Text:
━━━━━━
This essay will answer the title question by analysing 3 forms of context that affect a work of art: The author/spectator relationship, the artwork’s historical relationships and its institutional setting. It will question how each of these aspects affect Enrico Castellani’s “Superficie biangolare cromata” (2011) (displayed at Dominique Lévy London in the “Local History” exhibition that attempts ‘to explore a pivotal moment of intersection in the careers of three exalted postwar artists’ (Dominique Lévy, 2014 p.1)) and Anne Hardy’s “Cipher” (displayed at the Hayward Gallery, London as part of the “Mirrorcity” exhibition engaging London artists on fiction and reality (Rosenthal, 2014)).

Cipher
2007
C-type diasec mounted print
144cm x 174cm

Superficie biangolare cromata
2011
Acrylic on canvas
70 x 50 x 100 cm
The mid to late 1960s brought about new modes of thought regarding the producer/consumer relationship. In the visual arts, Robert Morris was influential in this change; his series of essays “Notes on Sculpture” analysed the new relationships being formed between spectators and the art objects that came to be known as literalist or minimalist works (Morris, 1966). Morris notes that ‘one is more aware than before that he himself is establishing relationships as he apprehends the object’ (Morris, 1966 p. 15), the spectator’s body is brought into the gallery context, no longer the modernist, “superfluous”, “intrusion” that was the ideal seen by Brian O’Doherty (1976), championed by Clement Greenberg (1955). Morris’s argument was expanded in a literary context by Roland Barthes:
A text is made of multiple writings, drawn from many cultures and entering into mutual relations of dialogue, parody, contestation, but there is one place where this multiplicity is focused and that place is the reader, not, as was hitherto said, the author. (Barthes, 1968 p. 148)
━━━━━━
Exercise directions: In the essay on how context affects a work of art, what grounds are given for calling Robert Morris "influential in this change"? Explain in one to three sentences.
━━━━━━
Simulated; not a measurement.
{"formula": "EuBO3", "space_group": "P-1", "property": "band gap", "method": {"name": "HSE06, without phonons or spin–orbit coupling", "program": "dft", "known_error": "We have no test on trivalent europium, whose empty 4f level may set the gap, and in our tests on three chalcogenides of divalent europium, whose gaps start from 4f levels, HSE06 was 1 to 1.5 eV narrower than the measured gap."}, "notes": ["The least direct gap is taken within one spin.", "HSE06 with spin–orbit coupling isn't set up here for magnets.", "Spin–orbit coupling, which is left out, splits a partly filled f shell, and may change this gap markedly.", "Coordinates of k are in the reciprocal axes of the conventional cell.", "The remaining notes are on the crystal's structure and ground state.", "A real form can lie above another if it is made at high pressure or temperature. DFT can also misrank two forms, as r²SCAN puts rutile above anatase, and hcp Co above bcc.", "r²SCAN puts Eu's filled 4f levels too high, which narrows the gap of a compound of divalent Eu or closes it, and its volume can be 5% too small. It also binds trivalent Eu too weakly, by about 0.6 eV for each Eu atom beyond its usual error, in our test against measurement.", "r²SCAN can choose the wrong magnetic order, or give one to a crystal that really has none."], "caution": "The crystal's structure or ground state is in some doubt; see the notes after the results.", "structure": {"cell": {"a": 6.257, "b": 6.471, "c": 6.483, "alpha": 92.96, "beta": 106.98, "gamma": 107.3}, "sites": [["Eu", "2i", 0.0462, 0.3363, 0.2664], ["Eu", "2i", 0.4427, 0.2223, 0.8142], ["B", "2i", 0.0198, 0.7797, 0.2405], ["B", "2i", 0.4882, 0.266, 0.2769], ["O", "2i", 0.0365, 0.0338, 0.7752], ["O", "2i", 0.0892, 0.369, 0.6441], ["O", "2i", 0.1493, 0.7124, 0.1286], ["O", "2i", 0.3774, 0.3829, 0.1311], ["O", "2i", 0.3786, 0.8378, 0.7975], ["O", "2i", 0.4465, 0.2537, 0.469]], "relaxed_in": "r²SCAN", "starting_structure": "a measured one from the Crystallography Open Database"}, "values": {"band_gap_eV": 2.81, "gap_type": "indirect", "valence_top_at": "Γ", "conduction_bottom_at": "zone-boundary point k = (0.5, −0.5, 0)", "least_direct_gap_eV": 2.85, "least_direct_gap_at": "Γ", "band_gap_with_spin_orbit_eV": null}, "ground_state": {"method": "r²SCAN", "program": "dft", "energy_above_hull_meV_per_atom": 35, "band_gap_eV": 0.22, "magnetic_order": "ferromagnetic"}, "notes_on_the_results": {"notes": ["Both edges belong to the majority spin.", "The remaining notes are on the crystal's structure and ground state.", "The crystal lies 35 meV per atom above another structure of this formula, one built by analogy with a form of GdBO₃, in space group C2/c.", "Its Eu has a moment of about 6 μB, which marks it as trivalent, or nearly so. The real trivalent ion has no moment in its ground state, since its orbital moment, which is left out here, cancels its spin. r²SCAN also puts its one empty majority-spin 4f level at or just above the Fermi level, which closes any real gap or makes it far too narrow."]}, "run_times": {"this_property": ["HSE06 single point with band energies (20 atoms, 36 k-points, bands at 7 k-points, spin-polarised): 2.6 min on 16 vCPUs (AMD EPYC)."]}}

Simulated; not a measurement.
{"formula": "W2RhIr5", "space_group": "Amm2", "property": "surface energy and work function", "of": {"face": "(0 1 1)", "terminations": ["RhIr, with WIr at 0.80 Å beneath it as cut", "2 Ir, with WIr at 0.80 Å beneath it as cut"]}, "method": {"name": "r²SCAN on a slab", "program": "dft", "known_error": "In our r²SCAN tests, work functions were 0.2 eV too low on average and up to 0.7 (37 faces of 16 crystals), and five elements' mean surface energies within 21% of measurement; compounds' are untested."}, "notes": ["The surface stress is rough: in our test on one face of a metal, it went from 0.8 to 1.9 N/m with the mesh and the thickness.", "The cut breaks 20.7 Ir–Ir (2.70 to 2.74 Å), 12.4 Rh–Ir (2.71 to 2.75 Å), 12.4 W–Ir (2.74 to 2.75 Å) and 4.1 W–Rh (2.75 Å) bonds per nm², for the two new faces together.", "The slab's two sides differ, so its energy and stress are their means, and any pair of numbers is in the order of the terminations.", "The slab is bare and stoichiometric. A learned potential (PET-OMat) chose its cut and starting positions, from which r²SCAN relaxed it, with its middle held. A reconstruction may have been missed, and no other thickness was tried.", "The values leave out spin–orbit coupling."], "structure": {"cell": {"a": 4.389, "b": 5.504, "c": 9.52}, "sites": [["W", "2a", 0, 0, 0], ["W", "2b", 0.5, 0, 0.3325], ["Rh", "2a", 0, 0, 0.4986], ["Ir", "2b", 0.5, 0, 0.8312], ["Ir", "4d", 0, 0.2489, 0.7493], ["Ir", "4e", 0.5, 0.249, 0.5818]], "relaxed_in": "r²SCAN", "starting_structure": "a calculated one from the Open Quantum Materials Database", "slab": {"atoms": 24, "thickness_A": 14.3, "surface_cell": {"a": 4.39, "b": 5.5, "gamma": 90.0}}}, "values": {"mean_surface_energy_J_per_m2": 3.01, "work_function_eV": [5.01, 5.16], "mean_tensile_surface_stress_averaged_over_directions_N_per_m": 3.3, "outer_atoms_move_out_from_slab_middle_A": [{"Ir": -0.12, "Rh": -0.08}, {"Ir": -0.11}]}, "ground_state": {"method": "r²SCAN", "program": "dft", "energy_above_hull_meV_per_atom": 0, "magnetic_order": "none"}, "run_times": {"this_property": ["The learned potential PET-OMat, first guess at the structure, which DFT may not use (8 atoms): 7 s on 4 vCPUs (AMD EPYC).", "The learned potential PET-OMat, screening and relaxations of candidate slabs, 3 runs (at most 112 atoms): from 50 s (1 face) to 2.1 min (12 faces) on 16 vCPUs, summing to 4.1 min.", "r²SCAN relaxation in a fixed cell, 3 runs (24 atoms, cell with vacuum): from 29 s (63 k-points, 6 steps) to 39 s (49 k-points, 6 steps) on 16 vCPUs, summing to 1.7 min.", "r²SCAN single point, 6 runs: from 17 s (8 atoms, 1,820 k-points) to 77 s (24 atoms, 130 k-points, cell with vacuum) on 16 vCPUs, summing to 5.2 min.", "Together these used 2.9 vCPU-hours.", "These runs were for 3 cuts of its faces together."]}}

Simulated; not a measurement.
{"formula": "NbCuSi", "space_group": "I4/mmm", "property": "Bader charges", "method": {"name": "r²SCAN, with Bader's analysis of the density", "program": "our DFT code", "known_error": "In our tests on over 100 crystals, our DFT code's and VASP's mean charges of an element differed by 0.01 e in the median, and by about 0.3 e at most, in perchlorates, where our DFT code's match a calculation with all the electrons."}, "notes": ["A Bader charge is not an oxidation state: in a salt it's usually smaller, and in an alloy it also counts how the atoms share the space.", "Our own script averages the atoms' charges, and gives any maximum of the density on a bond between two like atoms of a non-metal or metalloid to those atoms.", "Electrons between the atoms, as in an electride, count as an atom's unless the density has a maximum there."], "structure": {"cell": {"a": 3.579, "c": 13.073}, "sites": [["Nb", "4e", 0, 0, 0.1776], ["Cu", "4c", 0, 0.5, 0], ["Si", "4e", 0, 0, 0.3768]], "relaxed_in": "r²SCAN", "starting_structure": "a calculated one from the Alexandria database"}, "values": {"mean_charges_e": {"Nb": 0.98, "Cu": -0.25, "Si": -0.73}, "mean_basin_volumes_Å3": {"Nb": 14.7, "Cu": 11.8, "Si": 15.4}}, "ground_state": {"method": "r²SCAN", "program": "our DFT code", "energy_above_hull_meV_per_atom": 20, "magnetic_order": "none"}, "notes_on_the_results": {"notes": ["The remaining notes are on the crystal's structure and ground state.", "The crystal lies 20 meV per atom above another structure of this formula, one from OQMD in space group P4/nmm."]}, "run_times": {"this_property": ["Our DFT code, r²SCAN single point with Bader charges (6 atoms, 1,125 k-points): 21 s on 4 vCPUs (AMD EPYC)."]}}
━━━━━━
Solution for this problem: His series of essays "Notes on Sculpture" analysed the new relationships being formed between spectators and the art objects that came to be known as literalist or minimalist works. In it he notes that "one is more aware than before that he himself is establishing relationships as he apprehends the object", and the spectator's body is brought into the gallery context.